Step 4: Send the sequence directly from Origami
This is where the “one platform” promise hits. You don’t export your list to a Chrome extension, an email sequencer, or a spreadsheet. Origami’s built‑in LinkedIn sequencer lives inside the same dashboard where your lead table sits.
How to launch
- After you’ve built and segmented your list, select the leads you want to sequence (or pick a saved segment).
- Click “Sequence” and either paste your templates or let the agent generate them.
- Set the delay between touches: Day 1 connection, Day 3 follow‑up, Day 7 final – you can configure exactly the cadence you want. Most users do 1‑3‑7, but you can test 1‑2‑5.
- Hit “Launch.” The sequencer starts sending connection requests and follow‑up messages automatically. No scheduling, no manual work.
What you see while it’s running
- Sending & tracking: Opens, clicks, replies – all visible in the same dashboard where you built the list.
- Prospect context: While looking at a contact’s activity, you still see their enriched profile – title, company, tools used. So you know exactly why you reached out and can personalise your manual reply when they respond.
- Automatic un‑enrollment: If someone replies, they exit the sequence instantly. You’ll never accidentally send a breakup message after you’ve already booked a meeting.
The sequencer is included
On all paid plans, the sequencer itself costs nothing extra. You’re only paying for the enrichment credits – the LinkedIn sending is free. That means you can sequence 100 leads for the same credit cost as building the list. No per‑seat fees, no “outreach automation” add‑on.

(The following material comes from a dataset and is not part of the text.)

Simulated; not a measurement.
{"material": "Ia-3 La₂O₃(110) on Fd-3m ZnGa₂O₄(110)", "family": "junctions of semiconductors and insulators", "design": {"substrate": "ZnGa2O4", "film": "La2O3 Ia-3", "fit": 1}, "method": "One abrupt interface between two stoichiometric slabs in vacuum, at 0 K, with the film strained to the substrate. Indices are on the axes of each space group's standard setting. Each crystal was relaxed beforehand in r²SCAN+rVV10 in VASP. The learned potential PET-MAD ranked its faces and endings, and with D3 chose the arrangement, and but for magnetic metals and some other magnets set the film's thinning and inner displacements and each slab's far face, which DFT holds as they are. r²SCAN+rVV10 in our DFT code (PAW, 480 eV, dipole correction) relaxed up to 6 Å on each side of the interface, and the same atoms of each slab alone, for up to three pairs of endings. The values are those of the pair with the highest work of separation less the cost of its two cuts, which is the potential's less what the bare slabs gain in DFT. Band edges are those of the unstrained bulk crystals in HSE06, plus any spin–orbit shift from r²SCAN in VASP, lined up by the atoms' potentials in each slab's middle, and followed to the interface along any field there.", "check_against_measurements": {"summary": "The valence offsets were compared with published measurements on 103 pairs, whatever face was measured, and the conduction offsets on 40, many of them derived from measured gaps. They were 0.91 and 0.93 eV off (root mean square). Half of the valence offsets were within 0.38 eV, but 19 missed by over 1 eV, and the worst by 3.9 eV. Sorted afterwards, those with a face that is said to be made neutral by a partly filled plane, or with a warning of a field, did no better than predicting no change, and those with a gap of over 6 eV were about 1.2 eV off. The work and the dipole are unchecked. About a fifth of the library was added after this comparison: most of its magnets, ordered alloys and semimetals, every crystal of over 24 atoms, and those with Pr, Nd or a noble gas.", "properties": {"valence offset": {"bar": "missed, with a mean error in a change of 0.92 eV, against a bar of 0.35 and 1.76 for predicting no change", "least_change_taken_as_resolved": "0.95 eV"}, "conduction offset": {"bar": "missed, with a mean error in a change of 0.70 eV, against a bar of 0.35 and 1.42 for predicting no change", "least_change_taken_as_resolved": "0.95 eV"}}}, "known_limit": "Our DFT code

What response rate to expect
For DTC Heads of Growth, a well‑segmented list with this sequence typically sees:
- Connection acceptance rate: 40–55%
- Positive reply rate (interested, booking a call): 15–22%
- Overall reply rate (including “not interested”): 25–35%
If you’re below 15% positive after 100 sends, look at the list quality first – you may have too many small‑brand contacts or people outside the Growth remit. Then iterate messaging; even changing the Day 3 value prop can move the needle by 5–8 percentage points.
When to iterate on messaging vs. iterate on the list
- Iterate messaging when acceptance rate is high but reply rate is low. That means your profile and connection note are strong, but the follow‑up isn’t triggering action.
- Iterate the list when acceptance rate is low (<30%). You’re targeting the wrong people, your profiles aren’t complete, or your companies are too large/too small.
- Double‑down when you hit 20%+ positive replies: scale to a bigger batch of similar leads and test only one variable at a time (e.g., subject line framing vs. length).
Because Origami’s sequencer and lead builder share the same interface, you can quickly re‑segment, grab a new batch, and launch a parallel sequence in minutes.